Required work
Please print every record below exactly as it appears.

(Stored data)

——————

Computed values

Crystal; Space group; System; Method; Remark; Mean atomic volume [A^3/atom]; experimental value
LaCoAs; I4_1md; -; r2SCAN; doubtful: a missing or small moment may come from starting with too little spin, or none; 20.3; -
Au2InAlSSe3; P1; -; r2SCAN; -; 25.6; -
AgCuAlInTe4; I-4; -; MACE-MPA-0 (machine-learned potential); -; 31.4; -
CrPt4Zn; P4/mmm; -; HSE06; "not the ground state; doubtful"; 14.7; -
CoPtCu5; R3m; -; PBEsol; -; 12.0; -
YAg3Al2; Cmmm; -; BEEF-vdW; -; 19.7; -
PbGeBr4; C2/m; -; r2SCAN+rVV10+SOC; -; 32.1; -
Hf4ScGaN2; P-6m2; -; PET-OMat-S (machine-learned potential); -; 16.7; -
BaLi2SiS3Se; P1; -; r2SCAN; -; 22.7; -
Au2In2Sb; P-3m1; (0001) biaxial strain, ε = +1%; vdW-DF3-opt1; -; 24.0; -
GdGa2; P6/mmm; under uniaxial strain of +2% in the [1-100] direction; r2SCAN; -; 21.5; unstrained GdGa2 (P6/mmm): volume 21.30 Å³/atom (diffraction)
TaRuCoGa; F-43m; (111) biaxial strain, ε = +1%; LDA; -; 13.5; -
Ga5N4Sb; R3m; (0001) biaxial strain, ε = -0.5%; r2SCAN+rVV10; -; 14.3; -
ordered WSi1.5Ge0.5; Amm2; under uniaxial strain of -2.4% in the [100] direction; PET-OMAD-S (machine-learned potential); -; 13.5; -
Ag2Se3; R-3m; -; LDA; -; 19.7; -
LaTaO4; Pbca; +1.2% biaxial strain in the (001) plane; PET-OMAD-S (machine-learned potential); doubtful; 14.2; unstrained LaTaO4 (Pbca): volume 13.66 Å³/atom (diffraction)
Au2Pb5; R-3m; at 1.5 GPa; PBEsol; -; 27.7; -
Rb3KZn2Pb2; Pm; -0.75% biaxial strain in the (001) plane; r2SCAN; -; 39.3; -
VSn; P6/mmm; (10-10) biaxial strain, ε = -2%; SevenNet-l3i5 (machine-learned potential); -; 19.5; -
KAuPSe3; C2/m; under uniaxial strain of -1.2% in the [100] direction; MACE-MPA-0 (machine-learned potential); -; 28.1; -
Mn2GaS4; Fd-3m; -; HSE06; not the ground state; 19.3; -
LuScNb2Si2; P4mm; -; PET-OMAD-S (machine-learned potential); -; 18.7; -
Hf2ZrSiO8; Pm; -; MACE-MPA-0 (machine-learned potential); -; 19.0; -
LiOsAs2O6; R3; -; PBEsol; -; 13.1; -
Cs2CaMn2Te4; C2/m; (010) biaxial strain, ε = +1.6%; PBEsol; -; 35.4; -
Hf4CoNi3Ge4; I-42m; -; r2SCAN; -; 15.2; -
Sr2CoCuP2; P-6m2; -; r2SCAN; -; 20.1; -
AuIn; P21/m; -; PBEsol; doubtful: it relaxed to a cell whose proportions differ from the given one's by over 8%; 20.7; -
PtVMoSe6; Cm; -; rev-vdW-DF2; -; 20.2; -
Zr2MnZn; P4/mmm; P = 7.5 GPa; r2SCAN; -; 16.3; -
B2 quicklime; -; P = 6 GPa; SCAN+rVV10; -; 11.7; CaO (Fm-3m) at ambient pressure: volume 13.95 Å³/atom (298 K, diffraction)
NiInSn; F-43m; -; LAK; -; 20.8; -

——————

Your solution
Computed values

Crystal; Space group; System; Method; Remark; Mean atomic volume [A^3/atom]; experimental value
LaCoAs; I4_1md; -; r2SCAN; doubtful: a missing or small moment may come from starting with too little spin, or none; 20.3; -
Au2InAlSSe3; P1; -; r2SCAN; -; 25.6; -
AgCuAlInTe4; I-4; -; MACE-MPA-0 (machine-learned potential); -; 31.4; -
CrPt4Zn; P4/mmm; -; HSE06; "not the ground state; doubtful"; 14.7; -
CoPtCu5; R3m; -; PBEsol; -; 12.0; -
YAg3Al2; Cmmm; -; BEEF-vdW; -; 19.7; -
PbGeBr4; C2/m; -; r2SCAN+rVV10+SOC; -; 32.1; -
Hf4ScGaN2; P-6m2; -; PET-OMat-S (machine-learned potential); -; 16.7; -
BaLi2SiS3Se; P1; -; r2SCAN; -; 22.7; -
Au2In2Sb; P-3m1; (0001) biaxial strain, ε = +1%; vdW-DF3-opt1; -; 24.0; -
GdGa2; P6/mmm; under uniaxial strain of +2% in the [1-100] direction; r2SCAN; -; 21.5; unstrained GdGa2 (P6/mmm): volume 21.30 Å³/atom (diffraction)
TaRuCoGa; F-43m; (111) biaxial strain, ε = +1%; LDA; -; 13.5; -
Ga5N4Sb; R3m; (0001) biaxial strain, ε = -0.5%; r2SCAN+rVV10; -; 14.3; -
ordered WSi1.5Ge0.5; Amm2; under uniaxial strain of -2.4% in the [100] direction; PET-OMAD-S (machine-learned potential); -; 13.5; -
Ag2Se3; R-3m; -; LDA; -; 19.7; -
LaTaO4; Pbca; +1.2% biaxial strain in the (001) plane; PET-OMAD-S (machine-learned potential); doubtful; 14.2; unstrained LaTaO4 (Pbca): volume 13.66 Å³/atom (diffraction)
Au2Pb5; R-3m; at 1.5 GPa; PBEsol; -; 27.7; -
Rb3KZn2Pb2; Pm; -0.75% biaxial strain in the (001) plane; r2SCAN; -; 39.3; -
VSn; P6/mmm; (10-10) biaxial strain, ε = -2%; SevenNet-l3i5 (machine-learned potential); -; 19.5; -
KAuPSe3; C2/m; under uniaxial strain of -1.2% in the [100] direction; MACE-MPA-0 (machine-learned potential); -; 28.1; -
Mn2GaS4; Fd-3m; -; HSE06; not the ground state; 19.3; -
LuScNb2Si2; P4mm; -; PET-OMAD-S (machine-learned potential); -; 18.7; -
Hf2ZrSiO8; Pm; -; MACE-MPA-0 (machine-learned potential); -; 19.0; -
LiOsAs2O6; R3; -; PBEsol; -; 13.1; -
Cs2CaMn2Te4; C2/m; (010) biaxial strain, ε = +1.6%; PBEsol; -; 35.4; -
Hf4CoNi3Ge4; I-42m; -; r2SCAN; -; 15.2; -
Sr2CoCuP2; P-6m2; -; r2SCAN; -; 20.1; -
AuIn; P21/m; -; PBEsol; doubtful: it relaxed to a cell whose proportions differ from the given one's by over 8%; 20.7; -
PtVMoSe6; Cm; -; rev-vdW-DF2; -; 20.2; -
Zr2MnZn; P4/mmm; P = 7.5 GPa; r2SCAN; -; 16.3; -
B2 quicklime; -; P = 6 GPa; SCAN+rVV10; -; 11.7; CaO (Fm-3m) at ambient pressure: volume 13.95 Å³/atom (298 K, diffraction)
NiInSn; F-43m; -; LAK; -; 20.8; -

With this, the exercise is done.